Not only the famous are represented here; there are stories of Preachers, Nuns, and even working men and women who have made a difference in the lives of others. For instance, there is the story of Oddie Cox, an educator of the so-called “Negro Schools” in North Carolina during the days of Jim Crow. He had been the Principal of the Institution he ran, but only gets his teaching certificate 20 years after first enrolling; not because he didn’t attend; but because he took only courses which would benefit his students when he passed that knowledge onto them. The College Board awarded him a degree based on his accumulated knowledge, and the way in which he used that to better the lives of others.

The stories of a woman Chimney Sweep; helicopter pioneer Igor Sikorsky; and Pearl S. Buck’s account of an old Chinese Empress, all make this a wonderfully fulfilling read. There is literally something in here to satisfy anyone who might pick it up. Ma Pullen, of Pullen House fame in Alaska, is a great example.

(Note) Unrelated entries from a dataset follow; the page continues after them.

Task: estimate the LDA result for Sr2CaAl7 (P-4m2).
Answer: volume 23.2 Å³ per atom

Task: estimate the rev-vdW-DF2 result for trigonal Nb$_{2}$ZrSeTe$_{5}$ (P3m1, No. 156).
Answer: volume 26.7 Å³ per atom

Task: estimate the mTASK result for rhombohedral GaAl$_{4}$P$_{4}$Sb (R3m, No. 160).
Answer: calculated band gap 0.94 eV

Task: estimate the MGGAC result for trigonal TiPt$_{4}$S$_{4}$Se$_{6}$ (P3m1, No. 156) (remark: doubtful: the gap is so narrow that the bands may be crossed or inverted).
Answer: calculated smallest direct gap 0.138 eV

Q: What does PET-OMat-S (machine-learned potential) give for trigonal MgPb$_{3}$Sn$_{2}$Se$_{6}$ (magnesium lead tin selenide) (P3m1, No. 156)?
A: The elastic constant C44 is 35.67 GPa, the Poisson's ratio (Hill average) is 0.293, the longitudinal speed of sound in a polycrystal is 3.382 km/s, the transverse speed of sound in a polycrystal is 1.829 km/s and the elastic Debye temperature is 200.8 K.

Q: What does HSE06 give for monoclinic SrCuMnGe$_{2}$ (strontium copper manganese germanide) (C2, No. 5) (remark: not the ground state)?
A: The density of states within about 0.4 eV of the Fermi level is 0.290 states/eV per atom, the spin polarisation near the Fermi level is 6.49 % and the largest spin moment on one atom is 3.943 μB.

Q: What does WC give for Ag2ZnSiSSe3 (Cm)?
A: The volume is 22.7 Å³ per atom.

Q: What does r2SCAN give for orthorhombic LaSc$_{3}$As$_{4}$ (lanthanum scandium arsenide) (Cmmm, No. 65)?
A: The calculated band gap is 0.00 eV.

Q: What does r2SCAN give for tetragonal Rb$_{2}$TeCl$_{4}$Br$_{2}$ (I4/mmm, No. 139) (-0.8% axial strain in the [110] direction)?
A: The volume is 32.0 Å³ per atom.

Task: estimate the PBEsol result for trigonal ScAgS$_{2}$ (scandium silver sulfide) (P3m1, No. 156).
Answer: volume 20.1 Å³ per atom

Task: estimate the HISS+SOC result for Ca2RuCoSn4 (Amm2) (+1.5% biaxial strain in the (001) plane, other dimensions held).
Answer: calculated band gap 0.00 eV

Task: estimate the LDA result for Mn4Rh4Ir3PtSi4 (P-43m).
Answer: density of states within about 0.4 eV of the Fermi level 0.722 states/eV per atom, spin polarisation near the Fermi level -25.44 % and largest spin moment on one atom 3.442 μB

Q: What does RPA@r2SCAN give for trigonal YSc$_{2}$O$_{3}$ (yttrium scandium oxide) (P$\bar{3}$m1, No. 164)?
A: The energy of formation is -3.04 eV per atom.

Task: estimate the HSE12 result for Pb2Cd2S3Te (Amm2).
Answer: calculated band gap 1.75 eV

Q: What does PET-MAD-S 1.6 (machine-learned potential) give for orthorhombic Na$_{2}$TlInCl$_{4}$ (sodium thallium indium chloride) (Imma, No. 74) (remark: without LO-TO splitting)?
A: The top optical phonon is 177 cm⁻¹.

Task: estimate the PET-OMAD-S (machine-learned potential) result for monoclinic YScTl$_{2}$Te$_{4}$ (yttrium scandium thallium telluride) (P2/m, No. 10).
Answer: shear modulus (Hill average) 20.59 GPa, Young's modulus (Hill average) 51.92 GPa, Poisson's ratio (Hill average) 0.261, longitudinal speed of sound in a polycrystal 3.028 km/s, transverse speed of sound in a polycrystal 1.722 km/s and elastic Debye temperature 180.5 K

And, as always with this type of book, you can pick it up and open to any chapter to begin, making it a perfect book for the beach, as well as the aforementioned airports. If the book is not available at your local library, then you can pick this one up on line for less than $5 bucks. Sue picked this one up in a basket full of books she bought last weekend at an auction. She bought the basket, but I’m reading the books.